Israel's Foreign Minister Tzipi Livni and right wing rival Benjamin Netanyahu both claimed victory early Wednesday in the parliamentary election, but official results showed a close race. Right-wing parties, including Netanyahu's Likud Party, have won a clear majority of 65 seats in the 120-seat house, which would give Netanyahu the upper hand in forming the next government.
However, with 99.7 percent of the votes counted, Livni's centrist Kadima Party had 28 seats, while Likud had 27. Those results could change by a seat or two when soldiers' votes are tallied Thursday evening.
It appeared ultranationalist Avigdor Lieberman, who based his campaign on denying citizenship to Israeli Arabs he considers disloyal, could determine the country's next leader with his decision of whom to join. According to the AP, he declared after the vote that he spoken to both Livni and Netanyahu and told them he could be persuaded to join either one, but he added that he wanted a "nationalist right-wing government."
"With God's help, I will lead the next government," Netanyahu told his cheering crowd in Tel Aviv. "The national camp, led by the Likud, has won a clear advantage."
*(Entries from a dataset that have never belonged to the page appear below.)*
We ran optPBE-vdW on In$_2$Ta$_2$CO$_7$ in P1 (pair in the middle configuration) and found that its calculated highest occupied to lowest unoccupied eigenvalue gap is 0.263 eV.
When the (001) facet of Co$_2$Ni in I4$_1$/amd (5.2 Å thick film) is calculated with PBEsol+SOC (remark: doubtful), the net magnetic moment μ is 1.4 μ_B/atom.
When the (110) facet of Sc$_4$AgZn in P4/mmm (9.2 Å thick film) is calculated with HSEsol, the work function Φ is 3.2 eV.
We ran PET-OMat-S (machine-learned potential) on a neutral selenium-on-sulfur antisite (Se$_{S}$) (next to 3 Sn) in TaSn$_2$S$_2$Se$_4$ in P3m1 (36-atom supercell, elemental reference states) (remark: doubtful: it includes the strain energy of another functional's geometry) and found that its defect formation energy is 0.1 eV.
First-principles data

| crystal | space group | system | method | remark | result | measured |
|---|---|---|---|---|---|---|
| orthorhombic NaGaI3Br | #19 | - | r²SCAN+rVV10 | - | heat of formation -0.95 eV atom⁻¹ | - |
| orthorhombic BaSrTi2O6 | #25 | - | r²SCAN+rVV10 | - | computed min. direct gap 2.57 eV | BaSrTi2O6 (alloy, Pm-3m): smallest direct gap 3.96 eV (film, optical transmittance) |
| orthorhombic Sr4CdGe3 | #25 | - | DFT (r2SCAN) | - | D_calc 4.62 g cm⁻³; energy relative to competing phases 35 meV/atom; cohesive energy per atom 3.10 eV atom⁻¹; total density of states (TDOS) at E_F 0.33 per eV per atom | - |
| cubic URu3C | #221 | - | DFT (PBEsol) | - | incompressibility 274 GPa | - |
| ThOSe | P4/nmm | - | r²SCAN+rVV10 | - | D_calc 9.52 g cm⁻³; energy relative to competing phases -109 meV/atom; cohesive energy per atom 7.24 eV atom⁻¹ | density 9.49 g/cm³ (PbFCl type, X-ray density, X-ray diffraction) |
| Li4Sr3Mg13P4 | P4/nmm | - | DFT (r2SCAN) | - | heat of formation -0.50 eV atom⁻¹ | - |
| trigonal KAsF6 | #156 | - | HSE06, on the structure from r²SCAN+rVV10 | - | optical dielectric constant ε_∞ calculated with HSE06 1.82 | - |
| tetragonal Zr4RhCu | #97 | - | DFT (PBEsol) | - | computed band gap 0.00 eV | - |
| α-B2O3 | P3121 | - | hybrid DFT (HSE06) | - | computed min. direct gap 8.72 eV | - |
| SnO | Cmcm | gap: HSE06, wavelength: 589, thickness: 500 | r²SCAN+rVV10 | - | computed Kane energy E_P of the lowest direct interband transition 0.11 eV | - |
| hexagonal La3Cd5Zn | #189 | - | DFT (r2SCAN) | the magnetic order is undecided | magnetic moment per atom 0.05 μB/atom | - |
| LaBeSi | P-6m2 | - | DFT (r2SCAN) | - | maximum atomic magnetic moment μ_max 0.20 Bohr magnetons; magnetisation μ_0M 0.14 T; magnitude of the spin polarization at the Fermi level 28 %; energy gain of the FM state over the most stable alternative spin configuration 66 meV per magnetic atom | - |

[DFT (r2SCAN)] TiMnRhGe (titanium manganese rhodium germanide) (space group F-43m, no. 216), (001) in-plane biaxial strain of +1.6%: lowest q = 0 optical phonon frequency ν_opt (minus sign if imaginary) = 202.6 cm⁻¹
[DFT (PBEsol)] NiAsTe (space group Pmn21, no. 31): lowest q = 0 optical phonon frequency ν_opt (minus sign if imaginary) = 89.07 cm⁻¹
[MACE-MPA-0 (machine-learned potential)] intermetallic ZrCuGa2 (space group P4/nmm, no. 129): lowest q = 0 optical phonon frequency ν_opt (minus sign if imaginary) = 62.00 cm⁻¹
[DFT (r2SCAN)] MgZnS2 (space group I-42d), at 1 GPa: lowest q = 0 optical phonon frequency ν_opt (minus sign if imaginary) = 101.6 cm⁻¹, mean clamped-ion dielectric constant = 4.512, directionally averaged long-wavelength refractive index = 2.124, birefringence n_∥ − n_⊥ relative to the optic axis = 0.015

According to HSE06 ΔSCF on r2SCAN geometries, Cl on the O site paired with N on the O site (Cl_O–N_O) in α-aluminum oxide (R-3c) (charge 0, atom: Cl with 4 Al at 2.10 to 2.28 Å, 1 N at 2.67 Å and 5 O at 2.69 to 2.73 Å, part of the defect) (remark: such values missed their lab check, which had only other elements) has a Cl 2p core-level shift with respect to Cl_O in the +1 charge state of -0.70 eV.
At the PBEsol ΔSCF on r2SCAN geometries level, C on Si's site next to Cl on C's site in 4H-SiC (P63mc) (4H polytype, charge +1, on the C site with 4 Si at 1.88 to 1.90 Å and the Si site with 4 C at 1.88 to 1.89 Å, atom: Cl with 3 Si at 2.24 Å and 1 C at 2.65 Å, part of the defect) (remark: such values missed their lab check, which had only other elements) shows a Cl 2p core-level shift with respect to Cl_C in the +3 charge state of -1.25 eV.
Computed values

Crystal, Symmetry, System, lab value, Theory, Remark, Maximum zone-center phonon frequency (no LO-TO splitting) [1/cm]
antifluorite K₂O, -, -0.8% uniaxial strain along [111], -, LDA, without LO-TO splitting, 245
rhombohedral RuBiO₃, "R3̄, No. 148", -, -, PBE+D3(BJ), without LO-TO splitting, 497
anti-ReO3 Cu₃N, -, -3.6% uniaxial strain along [001], "Cu3N (cubic anti-ReO3, Pm-3m): highest zone-centre phonon 629.1 cm⁻¹ (film, FTIR reflectivity and transmissivity)", PBEsol, without LO-TO splitting, 833
tetragonal TaRuCoAl, "P4mm, No. 99", +0.75% biaxial strain in the (001) plane, -, PET-OMAD-S (machine-learned potential), without LO-TO splitting, 379
tetragonal LaZnSbSe, "P4/nmm, No. 129", -, -, SevenNet-l3i5 (machine-learned potential), doubtful: it relaxed to a cell whose proportions differ from the given one's by over 8%; without LO-TO splitting, 162
CdS, P63mc, on the lattice of CdSe, "CdS (F-43m): highest zone-centre phonon 246 cm⁻¹ (film, 4.1 nm, 100 K, in situ resonant Raman)", PET-OMAD-S (machine-learned potential), without LO-TO splitting, 245
rocksalt TaC, "Fm3̄m, No. 225", -1.5% uniaxial strain along [001], -, PET-MAD-S 1.6 (machine-learned potential), without LO-TO splitting, 564
hexagonal K₅AgTe₃, "P6̄2m, No. 189", -, -, LDA, without LO-TO splitting, 159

Soon after, Livni took the stage before her supporters and flashed a V for victory sign. "Today the people chose Kadima. ... We will form the next government led by Kadima."
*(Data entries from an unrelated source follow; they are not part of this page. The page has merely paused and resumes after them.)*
Calculations on rhombohedral MoCu₂ (R3̄m) with DFT-LDA (remark: doubtful: it includes the strain energy of another functional's geometry) yield a ΔHf of 0.3 eV per atom.

With optB88-vdW, we obtain for tetragonal Y₂ScGaN (P4/mmm) a density of states within about 0.2 eV of the Fermi energy of 0.447 states/eV per atom.

With PET-OMat-S (machine-learned potential), we obtain for tetragonal Ti₈Mo₂NiPt (I4/mmm) a V/N of 16 A^3/atom.

With r2SCAN meta-GGA, we obtain for Y8Si5C (I-4) (+2.4% biaxial strain in the (001) plane) a minimum optical phonon frequency ω_min at the Γ point (imaginary modes negative) of 47.43 cm^-1.

Calculations on Li2CrInO4 (C2/m) with DFT (PBEsol) yield a V/N of 10 A^3/atom.

With rev-vdW-DF2, we obtain for rhombohedral ZnF₂ (R3̄m) a V/N of 12 A^3/atom. In experiments on ZnF2 (P42/mnm), the volume is 11.56 Å³/atom (diffraction).

Calculations on tetragonal Zr₂Sn (I4/mmm) with MACE-MPA-0 (machine-learned potential) yield a ΔHf of -0.4 eV per atom.

Calculations on triclinic Al₂Ga₂PAs₂Sb (P1) with SevenNet-0+D3(BJ) (machine-learned potential) yield a bulk modulus B0 of 69 GPa.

r2SCAN run on Ga₁₂PtTb₄ [Im3̄m, cubic] finished: energy of formation = -0.69 eV/atom
HSE06 run on O₃Te [R3̄c, rhombohedral] (remark: without LO-TO splitting) finished: top optical phonon = 895 cm-1
HSE06 run on Cu₂S₃Si [Cmc2₁, orthorhombic] finished: computed least direct gap = 2.63 eV; vs expt.: Cu2S3Si (Cc): band gap 2.56 eV (powder)
r2SCAN run on Cu2MgSnS4 [I-42m] finished: computed band gap = 0.62 eV; vs expt.: band gap 1.6 eV
r2SCAN run on CaCu₃Mn₂O₁₂Ru₂ [Pn3̄, cubic], (110) surface finished: surface energy = 1.41 J/m2
r2SCAN run on K3SbS3 [P213] finished: energy of formation = -1.17 eV/atom
r²SCAN+rVV10, for the best-conducting or the mean polarisation run on Ca₄MgSn₃ [I4/mcm, tetragonal] (remark: above a zero of ε1 at 1.16 eV that is too damped to count) finished: energy of the lowest plasmon for the best-conducting or the mean polarisation = 12.18 eV
r²SCAN+rVV10 run on Pb2SeS [R-3m] finished: shear modulus = 32 GPa, Young's modulus = 80 GPa
HSE06 run on NdInO3 [Pnma] (remark: 4f levels left out) finished: computed band gap = 4.24 eV; vs expt.: band gap 4.13 eV (orthorhombic perovskite, ceramic, diffuse reflectance spectroscopy)
r²SCANh run on O₁₃SrTi₆ [P1̄, triclinic] finished: net moment = 0.00 μB/atom
r²SCAN+rVV10 run on SbSc₄Te₃ [Cmmm, orthorhombic], (201) surface finished: work function = 3.27 eV
r2SCAN run on Ga4C3 [R-3m] finished: computed band gap = 0.52 eV
ensemble Monte Carlo (on r²SCAN's valleys corrected by HSE06) run on As₂BaMgSr [Cmc2₁, orthorhombic] finished: mean velocity of electrons over their first 50 nm at 100 kV/cm = 1.77 10⁷ cm/s, drift velocity of electrons at 100 kV/cm = 1.00 10⁷ cm/s
r2SCAN run on GePtZn [Pnma, orthorhombic] finished: volume = 16.2 Å³/atom
Boltzmann equation in r²SCAN run on Ca₂Ge₃O₈ [C2/m, monoclinic] finished: share of the lattice thermal conductivity that is tunnelling between modes at 300 K by the Boltzmann equation in r2SCAN = 6.42 %, ratio of the best direction's lattice thermal conductivity to the worst's at 300 K by the Boltzmann equation in r2SCAN = 1.65, lattice thermal conductivity in r2SCAN at 300 K in the worst direction = 6.06 W/(m K), mean width of the phonons, as a share of their frequency, at 300 K by the Boltzmann equation in r2SCAN = 2.50 %, mean lattice thermal conductivity at 300 K by the Boltzmann equation in r2SCAN = 7.55 W/(m K)
r²SCAN+rVV10 run on STe₃Zn₄ [P4̄3m, cubic] finished: shear modulus = 27 GPa, Young's modulus = 70 GPa
r2SCAN run on NRe₂ [P6₃/mmc, hexagonal] finished: bulk modulus = 420 GPa; vs expt.: bulk modulus 401 GPa (powder, experimental bulk modulus from cited work)
PBEsol run on Ca₄Cu₃Ga [Pmm2, orthorhombic] finished: volume = 23.5 Å³/atom
r2SCAN run on CuPt₆U [P4/mmm, tetragonal] finished: density = 18.99 g/cm³, energy above competing phases = 6 meV/atom, cohesive energy = 5.94 eV/atom, states at Fermi level = 0.83 per eV per atom
r2SCAN run on N₄Th₃ [R3̄m, rhombohedral] finished: density = 10.50 g/cm³, energy above competing phases = -234 meV/atom, cohesive energy = 7.12 eV/atom; vs expt.: density 10.5 g/cm³ (rhombohedral, theoretical density)
G0W0@r²SCAN (with r²SCAN's spin-orbit coupling added) run on Mg2HgF6 [P42/mnm] finished: computed least direct gap by G0W0 with spin-orbit coupling = 7.18 eV, computed excess of the least direct gap over the band gap by G0W0 with spin-orbit coupling = 0.48 eV
r²SCAN+rVV10 run on Cd₃MgSe₄ [I4̄2m, tetragonal], (102) surface finished: ionization energy = 6.12 eV
r2SCAN run on zircon-type GdO₄V, (100) surface finished: ionization energy = 7.52 eV
HSE06 run on O₃PdSr₂ [C2/c, monoclinic] finished: computed band gap = 2.26 eV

In his speech, Netanyahu told his supporters that he was proud of the gains by his party. He called for a broad-based coalition, but said he would first turn to his "natural partners in the national camp."
The partial results marked a dramatic slide for Netanyahu, who had held a solid lead in opinion polls heading into the election.
The partial results gave Lieberman's Yisrael Beitenu Party 16 seats, placing it in third place behind Kadima and Likud and ahead of Labor.